Anyscale supports both Full-parameter checkpoints, and LoRA-adapter checkpoints. However, don't combine the two by training a full-parameter model followed by a LoRA adaptation. Serving the resulting LoRA adapter requires the base full-parameter checkpoint. Unless you are fine-tuning many LoRA adaptors for different tasks, this serving architecture doesn't have the economical benefits of LoRA or the quality benefits of full-parameter. See Fine-Tuning with LoRA vs Full-parameter for more details.
Config parameters
In general, you can customize the initial weights in your fine-tuning run through two options in the YAML:
initial_base_model_ckpt_path: Path to the base model weights you wish to start withinitial_adapter_model_ckpt_path: Path to the adapter (LoRA) weights you wish to start with
Note that you can use the above parameters independent of one another. They can be a local cluster path, cloud storage path (s3:// or gs://), or a Hugging Face repo ({"repo_id": "my_org/my_model"}). Read the config docs for full details.
Example
You can find the config for this example on GitHub. To run this example, open the fine-tuning template in a workspace and run this command from the root of the template.

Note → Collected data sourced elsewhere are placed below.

Computed values

* RuNaF6 (No. 149): r2SCAN meta-GGA maximum spin magnetic moment on a single atom 1.840 μB
* Si5C3Ge2 (No. 44): OFR2 (remark: doubtful: it relaxed to a cell whose proportions differ from the given one's by over 8%) electronic density of states near the Fermi level (within about 0.4 eV) 0.105 states/eV per atom
* Ni3AuSn2 (P6/mmm): rSCAN (remark: doubtful: it includes the strain energy of another functional's geometry) E_f -0.07 eV atom⁻¹
* ordered Ba0.5Ca0.5IrGe3 (No. 38): HSE06 hybrid DFT atomic volume 20.3 Å3/atom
r2SCAN+rVV10 predicts that half-Heusler YNiBi [F-43m] has a density ρ of 8.95 g/cm^3, an energy above the convex hull of competing phases of -6 meV atom⁻¹ and an E_coh of 4.70 eV per atom. r2SCAN predicts that tetragonal Sr2ScHO3 [I4mm] has a net magnetic moment μ of 0.0 μB per atom.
At the MS-PBEl level, a (11-20)-oriented surface of CdSnAsSb (R3m) (thickness t = 8.9 Å) shows a computed band gap of 0.40 eV. According to WC, a (100)-oriented surface of LaPtGe$_3$ (I4mm) (thickness t = 6.7 Å) has a computed band gap of 0.00 eV. According to LDA, YBr3 (R-3) has a computed band gap of 3.63 eV. According to r2SCAN, HfSb$_3$ (Cmcm) has a computed band gap of 0.00 eV. At the PBEsol level, a (110)-oriented surface of Nb$_8$W (I4/mmm) (thickness t = 20.8 Å) shows a computed band gap of 0.00 eV. According to HSEsol, Hf$_2$S$_3$Se (P-3m1) has a computed band gap of 1.44 eV. At the PBEsol level, a film with its surfaces parallel to the (110) planes of NiSe (approx. thickness 9 Å, S instead of the outermost Se) shows a computed band gap of 0.00 eV. According to HSE06, GeBiSbSe4 (Pm) has a computed band gap of 0.40 eV. According to LDA, a film with its surfaces parallel to the (001) planes of Y$_5$InTe$_4$ (≈9-Å-thick layer with the outermost In substituted by Tl, indices in the ordered crystal's lattice basis) has a computed band gap of 0.00 eV. At the r2SCAN level, CdIn$_2$SnAs$_3$P (Cm) shows a computed band gap of 0.21 eV. According to TM, a (001)-oriented surface of Pd$_2$AsSe (P2$_1$/c) (thickness t = 8.5 Å) has a computed band gap of 0.00 eV. At the PBEsol+D3(BJ) level, Au2C3S3 (P-1) shows a computed band gap of 0.00 eV. According to r2SCAN+rVV10, a (110)-oriented surface of Fe$_4$Rh$_5$Zn (P4/mmm) (thickness t = 8.4 Å) has a computed band gap of 0.00 eV. At the HISS level, the (10-10) surface of MgLaPd (P-62m) (19.8 Å film) shows a computed band gap of 0.00 eV. According to PBEsol, a (11-20)-oriented surface of InAl$_3$As$_3$Sb (R3m) (thickness t = 6.3 Å) has a computed band gap of 0.17 eV. According to PBEsol, the (10-11) surface of alpha-B (R-3m) (4.0 Å film) has a computed band gap of 0.17 eV. Experiment gives bulk B (β-rhombohedral, R-3m) a band gap of 1.56 eV.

According to PET-OMAD-S (machine-learned potential), an isolated sheet of ordered As2Te1.5Se1.5 has a mixing enthalpy ΔH_mix with respect to As2Se3 and As2Te3 in the same 2D structure of 5.732 meV/atom.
| Compound | Symmetry | Case | Theory | Remark | Result |
|---|---|---|---|---|---|
| BaMg8Zn4 (101) | No. 139 | - | DFT (r2SCAN) | - | r2SCAN molecular adsorption energy of CH4 -0.16 eV |
| MgNi2Si2 (001) | No. 63 | slab: large | RPBE | - | ΔE_CH* (RPBE) 2.54 eV |
| Sc11Ge10 | No. 139 | pH: 7 | a Pourbaix diagram (r2SCAN, with tabulated energies of ions and oxides) | - | Pourbaix decomposition energy at pH 7 and 0 V 2.42 eV per atom; proportion of atoms other than O and H forming aqueous or gaseous species at 0 V and pH 7 0.00 %; Pilling–Bedworth ratio for the O-containing solids formed at pH 7 and 0 V 1.5 |
| LiNbO3-type PbNiO3 | - | - | DFT (r2SCAN) | - | density 8.92 g/cc; energy relative to competing phases 11 meV atom⁻¹; E_coh per atom 4.28 eV per atom; total DOS at the Fermi energy 0.08 per eV per atom |
| ordered Ba0.25Ca0.75Ti2F10 (111) | No. 8 | - | DFT (r2SCAN) | perhaps lowered by a distortion | surface energy σ 0.22 J m-2 |
| RaZrO3 | No. 221 | - | DFT (r2SCAN) | - | calculated VBM–CBM gap 3.72 eV |
| Li6TeO6 | No. 148 | - | DFT (r2SCAN) | - | self-trapping energy of the electron polaron 0.79 eV; energy of the self-trapped electron level below the conduction band edge 2.37 eV; EST (electron localised on a metal or metalloid) 0.79 eV |
| ordered Ga0.5Al0.5Cl2 | No. 52 | - | hybrid DFT (HSE06) | - | calculated VBM–CBM gap 5.25 eV |
| Hf7RuO16 | No. 225 | - | r2SCAN0 | - | enthalpy of formation -3.44 eV per atom |
| B2 RhGa | - | - | r2SCAN+rVV10 | - | G 81 GPa; Young's modulus E 216 GPa |
| Rb2CuTaSe4 | No. 70 | - | DD-r2SCANH with spin-orbit coupling | - | excess of the smallest direct bandgap over the fundamental bandgap at the DD-r2SCANH level 0.15 eV |
| double perovskite Ba2MgMoO6 | - | - | r2SCAN+U | - | B0 134 GPa |
| Sr2SiS4 | No. 4 | - | r2SCAN+rVV10 | - | magnetic moment per atom 0.00 Bohr magnetons per atom |
| Zr8O7Se9 | R3 | no spin | r2SCANh | - | calculated VBM–CBM gap 2.20 eV |
| pyrochlore Hg2Ni2OF6 | - | - | r2SCAN+rVV10 | - | G 34 GPa; Young's modulus E 94 GPa |
| MnCo7 | No. 225 | - | DFT (r2SCAN) | - | enthalpy of formation 0.00 eV per atom |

llmforge anyscale finetune training_configs/custom/meta-llama/Meta-Llama-3-8B/lora/continue_from_checkpoint.yaml
Running the above command will fine-tune on the GSM8k dataset. This example splits the dataset into two halves, each consisting of approximately 4,000 samples. The provided initial checkpoint has been trained on the first half and is already good at solving GSM8k. By running the above command, you continue fine-tuning from the provided checkpoint with the second half.
Note the following evaluation losses. The first three epochs of training where run on the first half of the GSM8k dataset. The second three epochs of training where run on the second half.
Note that on the first iteration of the second training (epoch 4), the evaluation loss starts off much lower than in the first training.
What and how are we fine-tuning?
The following is a snippet from the YAML file we use above.
model_id: meta-llama/Meta-Llama-3-8B-Instruct
initial_adapter_model_ckpt_path: s3://large-dl-models-mirror/finetuning_template/continued_ft_gsm8k_checkpoint
train_path: s3://large-dl-models-mirror/finetuning_template/train_2.jsonl
...
We fine-tune Llama 3 8B Instruct, but the initial weights of the LoRA adapter are loaded from our S3 mirror.
The train path (.../train_2.jsonl) points to the second part of the GSM8k dataset that we fine-tune on.
To continue the fine-tuning of a full-parameter checkpoint, configure initial_base_model_ckpt_path instead of initial_adapter_model_ckpt_path.
Things to Notice
When comparing the training and evaluation loss of the second (continued) fine-tuning with the first run, you'll notice that the values are lower. For instance, the checkpoint in the YAML has an evaluation loss of 0.8886. After continued fine-tuning, we achieve a checkpoint with an evaluation loss of 0.8668. It's important to note that the significance of such loss values varies greatly depending on the task at hand. A difference of 0.0218 may represent a substantial improvement for some tasks, while it may only be a minor improvement for others.
To determine whether continued fine-tuning is beneficial for your specific task, we recommend monitoring the training and evaluation loss during the fine-tuning process. This will help you assess the impact of the additional fine-tuning on your model's performance.
In general, finish with the dataset that is closest to what you want during inference. For example, if you are extending the context of the model beyond its native context length, you should start with the smallest context length end with the largest.